OTHER BERYLLIUM MINES AND PROSPECTS

SLIDE 14 shows the Monitor pit as it appeared in 1979. The Monitor was one of the properties acquired by Brush-Wellman from the Anaconda Company. Even though the prospect is located beneath alluvium about two miles southwest of Spor Mountain, the prospect pit exposes the beryllium tuff at shallow depths. The tuff lies near the surface adjacent to concealed normal (mostly, down-to-east) faults (see map by Lindsey, 1979).

 

 

 

 

 

 

 

 

 

SLIDE 15 shows two small beryllium prospects, the Hogsback (center of view) and the Claybank (flat area in foreground) in The Dell. Both are in erosional remnants of beryllium tuff in fault blocks. The view is to the south in 1976, from the Claybank prospect; Eagle Rock Ridge is on the right (west).

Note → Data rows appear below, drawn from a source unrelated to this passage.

{"formula": "tetragonal HfISe", "sg": "P4_2/mmc", "xc": "r2SCAN meta-GGA", "volume [Å³ per atom]": 27.9}
{"formula": "cubic BIn26N27", "sg": "F-43m", "xc": "r2SCANh", "volume [Å³ per atom]": 15.0}
{"formula": "orthorhombic CuGa2Pt2Tb", "sg": "Cmmm", "xc": "r2SCAN meta-GGA", "volume [Å³ per atom]": 16.9}
{"formula": "LaBr2F", "sg": "Pnma", "xc": "r2SCAN meta-GGA", "volume [Å³ per atom]": 29.2}
{"formula": "tetragonal HfNNb", "sg": "P4/nmm", "xc": "r2SCAN meta-GGA", "volume [Å³ per atom]": 14.1}
{"formula": "Zr2Fe3Ge", "sg": "P63/mmc", "xc": "r2SCAN meta-GGA", "volume [Å³ per atom]": 15.1}
{"formula": "orthorhombic Si3Ti2", "sg": "Pmmn", "xc": "r2SCAN meta-GGA", "volume [Å³ per atom]": 14.4}
{"formula": "orthorhombic AlO5SiY", "sg": "Pbam", "xc": "r2SCAN meta-GGA", "volume [Å³ per atom]": 10.0}
{"formula": "tetragonal AsCuIn2Te2", "sg": "I-4m2", "xc": "r2SCAN+rVV10", "volume [Å³ per atom]": 29.3}
{"formula": "rhombohedral Ir3RhS6Sn6", "sg": "R-3", "xc": "r2SCAN meta-GGA", "volume [Å³ per atom]": 20.9}
{"formula": "monoclinic Si4V3Zr2", "sg": "P2_1/c", "xc": "r2SCAN meta-GGA", "volume [Å³ per atom]": 14.9}
{"formula": "orthorhombic CuYb", "sg": "Pnma", "xc": "r2SCAN+rVV10", "volume [Å³ per atom]": 21.1, "experiment": "volume 23.21 Å³/atom (diffraction)"}
{"formula": "orthorhombic sodium germanate", "sg": "Cmc2_1", "xc": "r2SCAN meta-GGA", "volume [Å³ per atom]": 13.7, "experiment": "volume 13.83 Å³/atom (diffraction)"}
{"formula": "tetragonal AgCdCuGeSe4", "sg": "I-4", "xc": "HSE06+D3", "volume [Å³ per atom]": 23.8}
{"formula": "triclinic CaO8Si3Zn", "sg": "P-1", "xc": "HSE06 hybrid DFT", "volume [Å³ per atom]": 13.2, "experiment": "volume 12.99 Å³/atom (293 K, diffraction)"}
{"formula": "Ag2O3", "sg": "Fdd2", "xc": "r2SCAN meta-GGA", "volume [Å³ per atom]": 12.5, "experiment": "volume 12.36 Å³/atom (diffraction)"}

Computed values

## α-cristobalite SiO2(101) with 4.9 single silanols per nm², C atom (in C10H26HfN3; bonded to 3 H and C; one of 5 alike) of the adsorbed product of the step O-Hf(NEt2)3* → O-Hf(NHEt)(NEt2)2* + CH2=CH2 (earlier: Hf(NEt2)4 binds at O-H and loses NEt2 as HNEt2), coverage 0.61 per nm²
r2SCAN+rVV10 results
remark: the product may have lower forms
bond length C-H: 1.09 Å
bond length C-C: 1.52 Å
height above the adsorbate-free surface's top heavy atom: 1.6 Å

Calculations on a two-dimensional (2D) nanosheet of Se1 Te1 Ti1 with DFT-PBE yield a ΔE$_{f}$ of -0.78 eV per atom.
Calculations on hexagonal C2 Hf1 Si1 (P6$_{3}$mc, no. 186) with PET-MAD-S 1.6 (machine-learned potential) yield a ΔE$_{f}$ of -0.20 eV per atom.
With DFT-PBEsol, we obtain for orthorhombic Ge1 O8 Si2 W1 (Pmmm, no. 47) a ΔE$_{f}$ of -2.14 eV per atom.
With PBE+U, we obtain for Na2SnCr3O8 (P63mc) a ΔE$_{f}$ of -2.10 eV per atom.
Calculations on tetragonal Cu1 O2 Zn1 (P4/nmm, no. 129) with DFT-PBE (remark: doubtful: it includes the strain energy of another functional's geometry) yield a ΔE$_{f}$ of -0.71 eV per atom.
With DFT-PBE, we obtain for rhombohedral Ag7 In1 O4 (R-3m, no. 166) (remark: doubtful: it includes the strain energy of another functional's geometry) a ΔE$_{f}$ of -0.14 eV per atom.
With DFT (LDA), we obtain for SnGe5 (P21) a ΔE$_{f}$ of 0.14 eV per atom.
With DFT-PBEsol, we obtain for 2H-SiGe (remark: doubtful: it includes the strain energy of another functional's geometry) a ΔE$_{f}$ of 0.03 eV per atom.
With DFT-PBEsol, we obtain for ScAl3O6 (Cm) (remark: doubtful: it includes the strain energy of another functional's geometry) a ΔE$_{f}$ of -3.17 eV per atom.
Calculations on rhombohedral C2 Nb1 V1 (R-3m, no. 166) with DFT-PBE yield a ΔE$_{f}$ of -0.52 eV per atom.
With PET-OMAD-S (machine-learned potential), we obtain for tetragonal Au6 Mg1 Zn1 (P4/mmm, no. 123) a ΔE$_{f}$ of -0.27 eV per atom.
With DFT-PBE, we obtain for NaGaP2S7 (C2) a ΔE$_{f}$ of -0.44 eV per atom.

Calculated properties

PBE+U run on EuCrSi3 in P63mc, #186 finished: magnetization M = 0.0 μ_B/atom
SCAN run on Au6SbAsO8 in P23, #195 finished: calculated bandgap energy = 0.0 eV
vdW-DF-cx run on HfZr3Se8 in P-4m2, #115 finished: directionally averaged hole effective mass (harmonic mean) = 0.276 m0
DFT-PBE run on bismuth vanadium tetraoxide in P2/m, #10 (remark: without LO-TO splitting) finished: ω_max(Γ) = 677 cm^-1 [experiment: BiVO4 (monoclinic, C2/c): highest zone-centre phonon = 825 cm⁻¹ (powder, Raman spectroscopy)]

* Zr4RuRh (P4/mmm): MS-B86bl volume 19.1 Å³ per atom
* CoPt2Ni (P4/mmm): r²SCAN volume 13.3 Å³ per atom
* Y3Ag4Al2 (C2/m): r2SCAN+SOC volume 21.8 Å³ per atom
* TiMnO3-II, 5 GPa: r²SCAN volume 10.4 Å³ per atom [measured: TiMnO3 (R-3) at ambient pressure: volume = 10.89 Å³/atom (diffraction)]
* Ta6Mo (I4/mmm), 3 GPa: r²SCAN volume 17.5 Å³ per atom
* BiSbSeTe2 (C2), at 2 GPa: optB88-vdW volume 31.5 Å³ per atom
* D023 Pd3In, under biaxial strain of -0.5% in the (110) plane: GGA-PBEsol volume 15.6 Å³ per atom
* Sc2PtAl4Ge2 (I4/mmm): PET-OMat-S (machine-learned potential) volume 18.3 Å³ per atom
* double perovskite Ba2MgMoO6: PET-OMat-S (machine-learned potential) volume 13.7 Å³ per atom
* Ni5AuIn9 (P31m): HSE volume 18.3 Å³ per atom
* FePt4PdAs (P4/mmm): r²SCAN volume 15.6 Å³ per atom
* NbNi3 (R-3m): r²SCAN volume 12.1 Å³ per atom [measured: NbNi3 (Pmmn): volume = 12.32 Å³/atom (diffraction)]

## rhombohedral MoS₂, sheet, 1 layer
HSE06@PBE results
remark: doubtful: the step to a band edge, which was taken from another method's bands, may not hold here
IP: 6.13 eV
measured: MoS2 (2H monolayer, P63/mmc): ionisation energy = 6.02 eV (monolayer, UPS)

## TaSe₂ in P6₃/mmc, sheet, 4 layers
optB88-vdW results
cleavage energy E_cl: 0.43 J/m2

## pyrite-type PdSb₂, germanium dopant on an antimony site, 12.5% Ge
r2SCAN+rVV10 results
density of electronic states g(E) within roughly 0.4 eV on either side of the Fermi level: 0.362 states/eV per atom

## TaWSSe₃ in P3m1, neutral selenium-on-tungsten antisite defect, 24-atom cell, from the pure elements
r2SCAN+D3(BJ) results
formation enthalpy: 4.87 eV

## spinel ZnGa₂O₄, neutral vacant gallium site, 28-atom cell
PBE results
theoretical widest DOS gap near the Fermi level E_F: 1.845 eV
theoretical occupied-unoccupied gap: 0.000 eV

## K₂PtF₆ in P3̄m1, rubidium dopant on a potassium site, 1 in 12
LDA results
theoretical widest DOS gap near the Fermi level E_F: 2.286 eV
theoretical occupied-unoccupied gap: 2.286 eV

## Ni₂PAs in C2/m
PBEsol results
lattice parameter a: 11.48 Å
cell length b: 3.490 Å
cell length c: 6.058 Å
mass density: 7.139 g/cm³
mean nearest-neighbour distance: 2.290 Å
lattice parameter β (conventional cell): 121.1 °

## (110) rocksalt LuN surface, 10.1 Å film
PBE results
IP: 3.04 eV

## FeCo₃, (001) film, about 8 Å thick ({111} on the underlying cubic axes)
LDA results
work function Φ: 5.42 eV

## Y₃Pd₄ in R3̄, gold dopant on a palladium site (site 2 of 3), 6.25% Au
revTPSS results
density of electronic states g(E) within roughly 0.4 eV on either side of the Fermi level: 0.538 states/eV per atom

## ThAl₃ in P6₃/mmc, neutral thorium-on-aluminum antisite defect, 24-atom cell, Th-rich
PBEsol results
formation enthalpy: 1.46 eV

## In₄P₃Sb in I4̄2m
MACE-MPA-0 (machine-learned potential) results
elastic stiffness coefficient c44: 33.19 GPa
polycrystalline Poisson's ratio ν (Hill average): 0.322
Vickers hardness predicted by an empirical model: 3.621 GPa
polycrystalline longitudinal sound velocity: 4.329 km s⁻¹
v_t (polycrystal): 2.216 km s⁻¹
Θ_D (elastic): 241.6 K

## K₅Ca₂P₃ in I4/mmm
r2SCAN results
theoretical band gap E_g: 0.95 eV

## KO4I in I41/a, Se substituting for I, 1 in 4
r2SCAN results
net spin magnetic moment per cell: 1 μ_B
highest spin magnetic moment among all atomic sites: 0.214 μ_B

## Ge₇Si in P3m1
PBE results
lattice parameter a: 4.040 Å
cell length c: 13.27 Å

## WMoSe₂Te₂ in Pm, sheet, 1 layer
rev-vdW-DF2 results
theoretical direct band gap: 1.278 eV

## Au₄Ag in R3̄m
EAM (force field) results
compression modulus: 150 GPa

## β-Si₃N₄, oxygen dopant on a nitrogen site (site 1 of 2), 1 in 16
LDA results
remark: doubtful: it includes the strain energy of another functional's geometry
substitution energy E_sub: 1.32 eV

## (112̄0) MgCdZnO₃ surface in P3m1, 6.2 Å film
PBEsol results
E_surf: 1.44 J/m2

## CdGePAs in R3m, (11-20) surface, 6.2 Å film
PBEsol results
work function Φ: 5.10 eV

## (0001) alpha-Ti surface in P6₃/mmc, 4.6 Å film
PBEsol results
mean nearest-neighbour distance: 2.629 Å
vertical distance between the film's topmost and bottommost nuclei: 2.028 Å
smallest interatomic separation: 2.629 Å

## ZrVB₄ in Immm
MACE-MPA-0 (machine-learned potential) results
ΔE_f: -0.77 eV atom⁻¹

## (100) C54 TiGe₂ surface in Fddd, 6.3 Å film
PBE results
mean nearest-neighbour distance: 2.568 Å
vertical distance between the film's topmost and bottommost nuclei: 5.166 Å
smallest interatomic separation: 2.532 Å

## Al4Sb3As in P-43m, Te substituting for Sb, 1 in 12
PET-OMAD-S (machine-learned potential) results
substitution energy E_sub: -0.41 eV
formula, symmetry, method, volume [Å³ per atom]
CoPtNi, P3m1, SevenNet-0 (machine-learned potential), 13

DFT results

Task: estimate the r²SCAN result for FeMnNi6 (No. 123).
Answer: magnetic moment 1.37 μB per atom

Task: estimate the GGA-PBE result for ordered Sc0.5In0.5N (No. 8) (-2.25% uniaxial strain along [010]).
Answer: lattice constant a 16.89 Å, lattice constant b 3.204 Å, lattice constant c 5.700 Å, density 6.418 g/cm³, mean distance to the nearest neighbour 2.262 Å and shortest distance from In to its first shell of neighbours 2.305 Å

Calculated properties

compound & symmetry & case & theory & remark & result & measured \\
\hline
Ti-substituted Pca2₁ ZrO$_2$, 6.25% of cation sites & - & (001) film at +1% biaxial strain, one quasi-random Zr30Ti2O64 cell & DFT (PBEsol) & not checked against measurements & a-axis length 5.301 Å; lattice parameter b 5.080 Å; c-axis lattice parameter 5.031 Å & - \\
wurtzite-structure AlN with 33.3% of its cation sites occupied by La & - & (0001) film at -1% biaxial strain, one quasi-random Al32La16N48 cell & r2SCAN meta-GGA & not checked against measurements & a-axis length 3.352 Å; c-axis lattice parameter 5.457 Å & - \\
polar Pca2₁ HfO$_2$ containing Cr on 12.5% of cation sites together with compensating O-site vacancies on 3.12% of O sites & - & stress-free, one quasi-random Hf28Cr4O62 cell & HSE06 hybrid DFT & not checked against measurements & a-axis length 5.220 Å; lattice parameter b 5.006 Å; c-axis lattice parameter 5.059 Å & - \\
magnesium and niobium co-doped zinc blende GaN, 8.33 at.% Mg and 4.17 at.% Nb on the cation sublattice & - & stress-free, one quasi-random Ga42Mg4Nb2N48 cell & r²SCAN+rVV10 & not checked against measurements & a-axis length 4.522 Å & - \\
anatase-phase TiO$_2$ in which 2 Sc and 2 Ta replace Ti atoms in a cell of 8 formula units & - & lowest arrangement found, stress-free, space group P-1, the ideal anatase cell's axes a ≤ b & DFT-LDA & not checked against measurements & unit-cell dimension a 3.811 Å; b 3.817 Å; c-axis lattice constant 9.820 Å; V/f.u. 35.72 Å3; largest deviation of α, β or γ from 90° 0.2 degrees & - \\
layered hexagonal phase of GaN containing magnesium at 8.33% and titanium at 8.33% of the cation sites, constrained to stay flat & - & stress-free, one quasi-random Ga40Mg4Ti4N48 cell & r2SCAN meta-GGA & not checked against measurements & a-axis length 3.340 Å; c-axis lattice parameter 4.639 Å & - \\
layered hexagonal Ga$_{0.75}$Sc$_{0.25}$N alloyed with La (4.17% of the cation sublattice), flat layers imposed & - & stress-free, one quasi-random Ga34Sc12La2N48 cell & r2SCAN meta-GGA & not checked against measurements & a-axis length 3.454 Å; c-axis lattice parameter 4.666 Å & - \\
CaCo$_2$Si$_2$ & I4/mmm & - & r2SCAN meta-GGA & - & unit cell dimension a 3.8656 Å; c-axis lattice parameter 9.8806 Å & a = 3.916, c = 9.918 Å (X-ray diffraction) \\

First-principles data

Nb2V3Si4 (P2_1/c, no. 14) | DFT (r2SCAN) | elastic constant (C44) 104 GPa | elastic constant (C55) 102 GPa | elastic constant (C66) 137 GPa | elastic constant (C15) 0.8 GPa | elastic constant (C25) -13.1 GPa | elastic constant (C35) -0.7 GPa
PrAs2 (P2_1/c, no. 14) | DFT (r2SCAN) | electrons per atom (filled shells, Pr 5d) 2.1 | electrons per atom (filled shells, As 4s) 1.6 | band centre from the valence band top (filled shells, As 4s) -10.67 eV | electrons per atom (filled shells, As 4p) 3.5 | band centre from the valence band top (filled shells, As 4p) -2.80 eV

Formula & Space group & Functional & Logarithmic volume derivative of the magnetic moment & K [GPa] \\
\hline
Gd2 In1 Pd2 & #127 & r²SCAN & 0.03 & 89.0 \\
Ce1 Ga6 Pd1 & #123 & r²SCAN & 0.42 & 87.3 \\
Ba2 In1 Se5 Zr1 & #36 & r²SCAN+rVV10 & 0.53 & 41.4 \\
ZnNiCoF6 & P-31c & r²SCAN+U & 0.03 & 111 \\
Sc3Mn2Ga6 & Pnma & r²SCAN & 0.92 & 85.6 \\
Cr1 Ni1 Se4 & #12 & r²SCAN+rVV10 & 0.43 & 41.9 \\
ordered Hf0.25Zr0.75Nb2 & #160 & r²SCAN & 7.94 & 143 \\
Fe1 Pd9 Zr2 & #123 & r²SCAN & 0.14 & 184 \\
full-Heusler Rh2FeSn & #225 & r²SCAN & 0.69 & 193 \\
Ir1 Sb1 Ti6 & #200 & r²SCAN & 15.0 & 145 \\
Cr1 N3 Th2 & #71 & r²SCAN & 0.71 & 196 \\
Au6 Cr1 Mg1 & #123 & r²SCAN & 0.06 & 132 \\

The Hogsback prospect consists of dozer cuts that completely encircle an erosional remnant of the porphyritic rhyolite member of the Spor Mountain Formation. The rhyolite overlies a somewhat larger area of fault-bounded beryllium tuff member.

A major basin-range normal fault passes southward along the east side of Eagle Rock Ridge, on the west side of the Claybank prospect, and along the west side of the Hogsback.